Technology Engineering is Art: Bring Both Sides of Your Brain to Work
Technology is science. Art is art. Technology can’t be art, can it? Think about it. Technology fits into the left-brain activities of logic, reason, mathematics. Art is a right-brain thing, like creativity, music, expression, and feeling. When you go to college, you major in “the sciences” or “the arts.” Your Associate’s, Bachelor’s, or Master’s degree is in either Science or Arts, but not both. We even have special magnet schools that focus exclusively on STEM education, which stands for Science, Technology, Engineering, and Math. Those things go together. Art is something else. There are certainly arts-focused schools too.
I recently re-read the blog article I wrote on being an indispensable linchpin in your company. One of the key principles in that article is the need to use your job as your platform for art. Given our stated dichotomy, I figured that was worth exploring a bit.

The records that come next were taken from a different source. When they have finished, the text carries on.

These calculated values have been blurred a little, so none is exact.

Modelling Al on Ga's site next to Al on Ga's site in wurtzite GaN (P63mc) with approximate hybrid DFT (HSE06), one finds that the E<sub>bind</sub> (neutral defects, positive if bound) is 0.0 eV.
Applied to C on N's site next to Li on Al's site in wurtzite AlN (P63mc) (remark: C_N–Li_Al can rearrange into a lower defect), approximate hybrid DFT (HSE06) gives the E<sub>bind</sub> (neutral defects, positive if bound) as about 1.30 eV.
At the approximate hybrid DFT (HSE06) level, the E<sub>bind</sub> (neutral defects, positive if bound) for a defect pair of a H interstitial defect and substitutional F on the O site in tetragonal SrTiO<sub>3</sub> (remark: sensitive to the host's soft mode; the perfect host can distort, which the reference lacks) is -0.24 eV.
Here the E<sub>bind</sub> (neutral defects, positive if bound) for C on N's site next to Cd on Ga's site in wurtzite GaN (P63mc) is given by approximate hybrid DFT (HSE06) as 1.20 eV.
[approximate hybrid DFT (HSE06)] The E<sub>bind</sub> (neutral defects, positive if bound) for P on Si's site next to interstitial H in β-Si3N4 (P63/m) is 3.61 eV.
For a system consisting of a defect pair of a Zr-site vacancy and substitutional F on the O site in ordered Hf<sub>0.5</sub>Zr<sub>0.5</sub>O<sub>2</sub> (Pc, modeled as an ordered alloy) (remark: the host may rearrange around F_O–v_Zr(0); F_O–v_Zr can rearrange into a lower defect; v_Zr(0) can rearrange into a lower defect; the host may rearrange around v_Zr(0); v_Zr can rearrange into a lower defect), the approximate hybrid DFT (HSE06) E<sub>bind</sub> (neutral defects, positive if bound) is 5.04 eV.
If approximate hybrid DFT (HSE06) is used for a defect pair of an O-site vacancy and substitutional Al on the Ga site in InGaZnO<sub>4</sub> (P2/m, modeled as an ordered alloy), the resulting E<sub>bind</sub> (neutral defects, positive if bound) is 0.34 eV.
Our approximate hybrid DFT (HSE06) estimate of the E<sub>bind</sub> (neutral defects, positive if bound) for a defect pair of substitutional P on the C site and substitutional B on the C site in 4H-SiC is 3.68 eV.
Estimated by a model fitted to DFT

surrogate r²SCAN+rVV10 predicts that P-421c tetrapalladium sulfide (100) on top of P-3m1 SrMg2As2(0001) (remark: this method failed a lab check: work of separation) has a work of separation W_sep of 2.1 J m-2.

There’s a quote in Seth Godin’s book, Linchpin, that’s worth repeating:
“Most artists can’t draw, but all artists can see.”
What makes and artist an artist? Is it just the medium? If so, that changes with the times. Cave drawings gave way to oil and canvas. The harpsichord gave way to the piano. More people play guitars nowadays than lyres.
What if technology engineers are actually artists and the technology itself is just the medium? Instead of oil and canvas, we use software, hardware, networks, cloud services, and data.
The training and educational part of technology feels like science. We need to read the manual and understand what a given technology can and cannot do. We need to understand the design and constraints. This is similar to art education. Painters learn painting techniques, the properties of different brushes, and paints, and canvases. This is also science. This is a baseline prerequisite, but at this stage no art has been produced.
Once you master the science of technology, then art is possible. You might be thinking that enterprise technology is too fixed and constrained for art. We implement and operate technology. Then we manage it for homogeneity, efficiency, predictability, and stability according to industry best practices. That doesn’t sound very artsy.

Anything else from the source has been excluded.